Power is provided via a single microUSB port which connects directly to the mains, and the only other interruption on the speaker's smooth curves is a physical microphone switch – you can toggle this off when you want to make sure the Google Home Mini isn't listening.
On the top, four LEDs light up to show that the Google Home Mini is listening, and to indicate volume levels, but you can't see them when you're not actually talking to the smart speaker. You can also tap on top of the Google Play Home Mini to pause and resume audio playback, and to turn the volume up or down (depending on which side of the speaker mesh you tap on).
That fabric top and plastic bottom combination is a good choice from Google, and makes the speaker – which is small enough to fit in your palm – very easy on the eye. All in all it's a stylish, minimal approach, and even more so if you can find a way to hide the power cable behind a shelf or a book.
The rubber matting underneath the Google Home Mini keeps slips and slides down to a minimum when it's placed on a flat surface – you can stick it just about anywhere. With enough DIY know-how, you could get your Google Home Mini up on the wall, but there's no bracket or fixing included in the box.
Setup is very straightforward, via the Google Home app for Android or iOS: it's just a question of connecting to your home Wi-Fi. If you've set up voice match for Google Assistant on your phone, you can transfer this over to the Google Home Mini, so some requests for personal information (such as your upcoming calendar appointments) only get read out if the speaker is able to recognise who you are.
Google Home Mini: features and usability
The star of the Google Home Mini show is of course Google Assistant, just as it is on the original Google Home. The software on board is exactly the same on both the speakers. If you want all the Google Assistant goodness with a few extra visuals and some additional tricks, try a Nest Hub or a Nest Hub Max.
We're not going to go into everything Google Assistant can do for you – you've probably already used it in one form or another – but the digital helper now covers a huge number of functions and tasks, and is getting smarter all the time.

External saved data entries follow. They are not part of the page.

Calculated properties

We ran r2SCAN on Cu on Si's site in 4H-SiC (P63mc) (on the hexagonal site of Si, net spin 1 μB at charge -2 and 0 μB at charge -3) (remark: such values missed their lab check) and found that its lattice relaxation energy in charge state -2, starting from the relaxed structure of charge state -3 is 0.23 eV, its S (q = -2, from the q = -3 geometry) is 2.9, its ħω_eff, charge state q = -2, along the -2/-3 configuration coordinate is 64 meV, its lattice relaxation energy in charge state -3, starting from the relaxed structure of charge state -2 is 0.23 eV, its S (q = -3, from the q = -2 geometry) is 2.9 and its ħω_eff, charge state q = -3, along the -2/-3 configuration coordinate is 66 meV. When a native gallium interstitial ($\mathrm{Ga_{i}}$) in beta-Ga$_{2}$O$_{3}$ (C2/m, No. 12) (μ$_{tot}$(q = +2) = 1 μB, μ$_{tot}$(q = +1) = 0 μB) is calculated with HSE06 (remark: one charge is never the lowest (negative U); such values missed their lab check), the lattice relaxation energy in charge state +2, starting from the relaxed structure of charge state +1 is 1.29 eV, the S (q = +2, from the q = +1 geometry) is 35, the ħω_eff, charge state q = +2, along the +2/+1 configuration coordinate is 32 meV and the ħω_eff, charge state q = +1, along the +2/+1 configuration coordinate is 34 meV. We ran HSE06 on Te on O's site in monoclinic ZrO2 (P21/c) (on the O site with 3 Zr neighbours at a mean 2.09 Å, net spin 0 μB at charge 0 and 1 μB at charge -1) (remark: from an extrapolated curve; such values missed their lab check) and found that its lattice relaxation energy in charge state -1, starting from the relaxed structure of charge state 0 is 0.65 eV and its S (q = -1, from the q = 0 geometry) is 14. We ran r2SCAN on phosphorus replacing nitrogen ($\mathrm{P_{N}}$) in wurtzite GaN (P6$_{3}$mc, No. 186) (μ$_{tot}$(q = +1) = 1 μB, μ$_{tot}$(q = 0) = 0 μB) (remark: one charge would lose its carrier to a band; depends on the cell's size; such values missed their lab check) and found that its lattice relaxation energy in charge state +1, starting from the relaxed structure of charge state 0 is 0.19 eV, its S (q = +1, from the q = 0 geometry) is 3.1, its ħω_eff, charge state q = +1, along the +1/0 configuration coordinate is 28 meV, its lattice relaxation energy in charge state 0, starting from the relaxed structure of charge state +1 is 0.22 eV, its S (q = 0, from the q = +1 geometry) is 3.5 and its ħω_eff, charge state q = 0, along the +1/0 configuration coordinate is 38 meV. When the gold interstitial ($\mathrm{Au_{i}}$) in diamond cubic Si (μ$_{tot}$(q = +1) = 0 μB, μ$_{tot}$(q = 0) = 1 μB) is calculated with r2SCAN (remark: one charge is never the lowest (negative U); from an extrapolated curve; such values missed their lab check), the lattice relaxation energy in charge state 0, starting from the relaxed structure of charge state +1 is 0.12 eV. We ran r2SCAN on the hydrogen interstitial ($\mathrm{H_{i}}$) in α-quartz SiO$_{2}$ (P3$_{2}$21, No. 154) (μ$_{tot}$(q = +1) = 0 μB, μ$_{tot}$(q = 0) = 1 μB) (remark: a lower electronic state was found; one charge is never the lowest (negative U); from an extrapolated curve; such values missed their lab check) and found that its lattice relaxation energy in charge state 0, starting from the relaxed structure of charge state +1 is 3.94 eV. We ran HSE06 on the gold interstitial ($\mathrm{Au_{i}}$) in monoclinic HfO$_{2}$ (μ$_{tot}$(q = 0) = 1 μB, μ$_{tot}$(q = -1) = 0 μB) (remark: one charge is never the lowest (negative U); such values missed their lab check) and found that its lattice relaxation energy in charge state 0, starting from the relaxed structure of charge state -1 is 1.62 eV and its lattice relaxation energy in charge state -1, starting from the relaxed structure of charge state 0 is 1.19 eV. When the fluorine interstitial complexed with a silicon vacancy ($\mathrm{F_{i}}$–$\mathrm{V_{Si}}$) in zinc-blende Si$_{0.5}$Ge$_{0.5}$ (ordered-alloy cell, N↑ − N↓ equivalent to 2 μB with defect charge -1 and 1 μB with defect charge -2) is calculated with HSE06 (remark: the same atoms are lower as another defect; the spin is unsure; such values missed their lab check), the lattice relaxation energy in charge state -1, starting from the relaxed structure of charge state -2 is 0.16 eV, the S (q = -1, from the q = -2 geometry) is 12, the ħω_eff, charge state q = -1, along the -1/-2 configuration coordinate is 14 meV, the lattice relaxation energy in charge state -2, starting from the relaxed structure of charge state -1 is 0.15 eV, the S (q = -2, from the q = -1 geometry) is 11 and the ħω_eff, charge state q = -2, along the -1/-2 configuration coordinate is 13 meV. We ran HISS on Zn on Al's site in wurtzite AlN (P63mc) (net spin 2 μB at charge +1 and 1 μB at charge 0) (remark: such values missed their lab check) and found that its lattice relaxation energy in charge state +1, starting from the relaxed structure of charge state 0 is 0.67 eV, its S (q = +1, from the q = 0 geometry) is 15, its ħω_eff, charge state q = +1, along the +1/0 configuration coordinate is 36 meV, its lattice relaxation energy in charge state 0, starting from the relaxed structure of charge state +1 is 0.89 eV, its S (q = 0, from the q = +1 geometry) is 16 and its ħω_eff, charge state q = 0, along the +1/0 configuration coordinate is 48 meV. We ran HISS on palladium replacing zinc ($\mathrm{Pd_{Zn}}$) in wurtzite ZnO (μ$_{tot}$(q = +2) = 2 μB, μ$_{tot}$(q = +1) = 3 μB) (remark: a lower electronic state was found; from an extrapolated curve; such values missed their lab check) and found that its lattice relaxation energy in charge state +2, starting from the relaxed structure of charge state +1 is 1.58 eV. When selenium replacing oxygen ($\mathrm{Se_{O}}$) in ZnGaInO$_{4}$ (P2/m, No. 10) (cation-ordered structure, O site coordinated by 1 Ga + 3 In, average distance 2.15 Å, total magnetic moment 1 μB for q = +1 and 0 μB for q = 0, metastable configuration for q = +1) is calculated with HSE06 (remark: one charge is never the lowest (negative U); such values missed their lab check), the lattice relaxation energy in charge state +1, starting from the relaxed structure of charge state 0 is 0.72 eV, the S (q = +1, from the q = 0 geometry) is 24, the ħω_eff, charge state q = +1, along the +1/0 configuration coordinate is 22 meV, the lattice relaxation energy in charge state 0, starting from the relaxed structure of charge state +1 is 0.97 eV, the S (q = 0, from the q = +1 geometry) is 31 and the ħω_eff, charge state q = 0, along the +1/0 configuration coordinate is 27 meV. When Sb on Si's site in beta-Si3N4 (P63/m) (net spin 0 μB at charge -1 and 1 μB at charge -2) is calculated with r2SCAN (remark: it has rearranged away from the named sites; such values missed their lab check), the lattice relaxation energy in charge state -1, starting from the relaxed structure of charge state -2 is 1.03 eV, the S (q = -1, from the q = -2 geometry) is 23, the ħω_eff, charge state q = -1, along the -1/-2 configuration coordinate is 38 meV, the lattice relaxation energy in charge state -2, starting from the relaxed structure of charge state -1 is 0.96 eV, the S (q = -2, from the q = -1 geometry) is 25 and the ħω_eff, charge state q = -2, along the -1/-2 configuration coordinate is 32 meV. When a silicon vacancy ($\mathrm{V_{Si}}$) in sinoite (Si$_{2}$N$_{2}$O) (net spin moment: 0 μB for charge 0, 1 μB for charge -1, metastable defect configuration for charge 0) is calculated with HISS (remark: a lower electronic state was found; one charge is never the lowest (negative U); such values missed their lab check), the lattice relaxation energy in charge state 0, starting from the relaxed structure of charge state -1 is 2.07 eV and the lattice relaxation energy in charge state -1, starting from the relaxed structure of charge state 0 is 2.85 eV. When a substitutional molybdenum dopant ($\mathrm{Mo_{C}}$) in cubic diamond (C) (μ$_{tot}$(q = 0) = 2 μB, μ$_{tot}$(q = -1) = 1 μB) is calculated with HISS (remark: such values missed their lab check), the lattice relaxation energy in charge state 0, starting from the relaxed structure of charge state -1 is 0.03 eV, the S (q = 0, from the q = -1 geometry) is 0.32, the ħω_eff, charge state q = 0, along the 0/-1 configuration coordinate is 84 meV, the lattice relaxation energy in charge state -1, starting from the relaxed structure of charge state 0 is 0.03 eV, the S (q = -1, from the q = 0 geometry) is 0.32 and the ħω_eff, charge state q = -1, along the 0/-1 configuration coordinate is 85 meV.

{"compound": "NaNbO3", "space_group": "R3c", "method": "LDA", "lattice constant a [Å]": 5.426, "lattice constant c [Å]": 13.57, "lab value": "a = 5.486, c = 13.73 Å (84 K, diffraction)"}
{"compound": "ordered Sn0.5Si0.5O2", "space_group": "C2, monoclinic", "method": "GGA-PBE", "mean electron mass [electron masses]": 0.68}
{"compound": "zinc-blende Si0.5Ge0.5", "method": "r²SCAN", "lattice constant a [Å]": 5.545, "density [g/cm³]": 3.923, "mean distance to the nearest neighbour [Å]": 2.401, "mean distance from Si to its 4 nearest neighbours [Å]": 2.401}
{"compound": "Ga5P3As2", "space_group": "R3m", "system": "(11-20) surface, 3.9 Å film", "method": "MACE-MPA-0 (machine-learned potential)", "surface energy [J/m²]": 0.60}
{"compound": "YIrAl", "space_group": "Imma, orthorhombic", "method": "GGA-PBEsol", "lattice constant a [Å]": 5.298, "lattice constant b [Å]": 5.620, "lattice constant c [Å]": 7.214}
{"compound": "MoReSe4", "space_group": "Pmma, orthorhombic", "system": "2D sheet, 1 layer thick", "method": "GGA-PBE", "work function [eV]": 4.28}
{"compound": "GaAl4P5", "space_group": "Imm2", "method": "GGA-PBEsol", "remark": "without LO-TO splitting", "top optical phonon [cm⁻¹]": 447}
{"compound": "MgCuSn", "space_group": "F-43m, cubic", "method": "GGA-PBEsol", "volume [Å³ per atom]": 19.4, "lab value": "volume = 20.09 Å³/atom (diffraction)"}
{"compound": "GaAl2P3", "space_group": "Imm2", "system": "neutral H interstitial, 30-atom cell, from the pure elements", "method": "GGA-PBE", "defect formation energy [eV]": 1.81}
{"compound": "Ta6GaGe", "space_group": "Pm-3, cubic", "method": "GGA-PBE", "volume [Å³ per atom]": 17.4}
{"compound": "ordered HfGe0.5Si1.5", "space_group": "C2, monoclinic", "method": "GGA-PBEsol", "volume [Å³ per atom]": 16.1}
{"compound": "InAl2N3(110) surface", "space_group": "Cmc21, orthorhombic", "system": "d_slab = 9.8 Å", "method": "r²SCAN", "surface energy [J/m²]": 2.06}
{"compound": "CdMgSSe", "space_group": "P3m1, trigonal", "system": "substitutional Ag impurity at the Cd site (AgCd), site fraction 1/9", "method": "GGA-PBE", "lattice constant a [Å]": 4.220, "lattice constant c [Å]": 6.829, "mean distance from the doped site to its 4 nearest neighbours [Å]": 2.578, "change in volume per atom [%]": -0.399}
{"compound": "ordered Sb2Se0.5S2.5", "system": "2D sheet", "method": "HSEsol", "remark": "doubtful: it includes the strain energy of another functional's geometry", "energy of mixing from Sb2S3 and Sb2Se3 as such sheets [meV/atom]": 1.999}
{"compound": "MgZn2Se3", "space_group": "Imm2", "system": "(010) surface, 18.3 Å film", "method": "r²SCAN", "electron affinity [eV]": 3.87}
{"compound": "InSb2Se4Br", "space_group": "C2/m", "system": "sheet, 2 layers", "method": "PBE+D3(BJ)", "calculated smallest direct gap [eV]": 1.159, "lab value": "bulk InSb2Se4Br (C2/m): band gap = 1.35 eV (UV-vis diffuse reflectance)"}
{"compound": "PbAs2O6(11-20) surface", "space_group": "P-31m, trigonal", "system": "d_slab = 5.0 Å", "method": "RPBE", "ionization potential [eV]": 6.68}
{"compound": "rhombohedral MoS2", "system": "2D sheet, 1 layer thick", "method": "optB86b-vdW", "electron affinity [eV]": 4.29, "lab value": "MoS2 (P63/mmc): electron affinity = 4 eV"}
{"compound": "2H-BaCoO3", "space_group": "P63/mmc", "method": "LDA+U", "density of states within about 0.4 eV of the Fermi level [states/eV per atom]": 0.364, "spin polarisation near the Fermi level [%]": -73.39, "largest spin moment on one atom [μB]": 0.802, "lab value": "ordered moment = 0.53 μB (for Co, by neutron diffraction, on a powder)"}
{"compound": "LiZn3", "space_group": "P63/mmc, hexagonal", "system": "substitutional Ga impurity at the Li site (GaLi), site fraction 1/6", "method": "GGA-PBEsol", "remark": "doubtful", "substitution energy [eV]": 0.72}
{"compound": "GaSc2SbSeTe5", "space_group": "Pm, monoclinic", "method": "GGA-PBE", "mean distance from Sb to its 6 nearest neighbours [Å]": 3.058, "mean distance from Sc to its 6 nearest neighbours [Å]": 2.900}
{"compound": "ordered Hf0.5Zr0.5O2", "space_group": "P-4m2, tetragonal", "system": "neutral Hf vacancy (VHf), simulation box of 24 atoms", "method": "HSE06@PBE", "calculated widest gap near the Fermi level [eV]": 3.209, "calculated gap between filled and empty levels [eV]": 1.431, "net spin moment of the cell [μB]": 4, "largest spin moment on one atom [μB]": 0.409}
{"compound": "ordered ZrS1.5Te0.5", "space_group": "P3m1, trigonal", "method": "r²SCAN", "remark": "doubtful", "density of states within about 0.4 eV of the Fermi level [states/eV per atom]": 0.176}
{"compound": "Mn2Co3Ni3", "space_group": "P-4m2", "method": "GGA-PBE", "density of states within about 0.4 eV of the Fermi level [states/eV per atom]": 1.370, "spin polarisation near the Fermi level [%]": 8.19, "largest spin moment on one atom [μB]": 2.901}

You can get answers from the web, check your spelling, solve maths problems, hear the weather forecast, get a brief news update, check travel times to destinations, set alarms and reminders, hear what's coming up on your Google Calendar, check the latest sports scores, and much more besides.
Unfortunately, while the Google Home Mini was originally able to make calls to landlines and mobiles too, that's no longer the case in the UK: you can still use your speaker for calls, but they have to be routed through Google Duo, rather than being placed to actually phone numbers.
If there's a Chromecast on your home network, then the Google Home Mini can cast photos, Netflix shows, content from Google Play Movies & TV, or YouTube videos up on the big screen with a voice command. It can play music too: Deezer, YouTube Music and Spotify are some of the accounts you can link up, again via the Google Home app.
The device works as a Chromecast as well: if you don't want to ask your Google Home Mini to play something, you can just beam audio to it from your phone, whether you're playing music, audiobooks, podcasts or anything else. It's even possible to set up two Google Home Minis as a stereo pair, if you want to.
Audio playback is one reason to think about getting a more expensive Nest Audio or a Google Home Max, because the audio on the larger speakers is much better. The sound produced by the Google Home Mini is fine, and does for a few tunes or a podcast, and fills a room easily – but for the best audio fidelity, it's not the device to go to.
Audio performance has been boosted with the rebranding of the speaker to the Nest Mini, though if you're serious about sound then you're still probably going to want to pay more for something with a bit more oomph. The benefit of this speaker is its compact size rather than the audio quality.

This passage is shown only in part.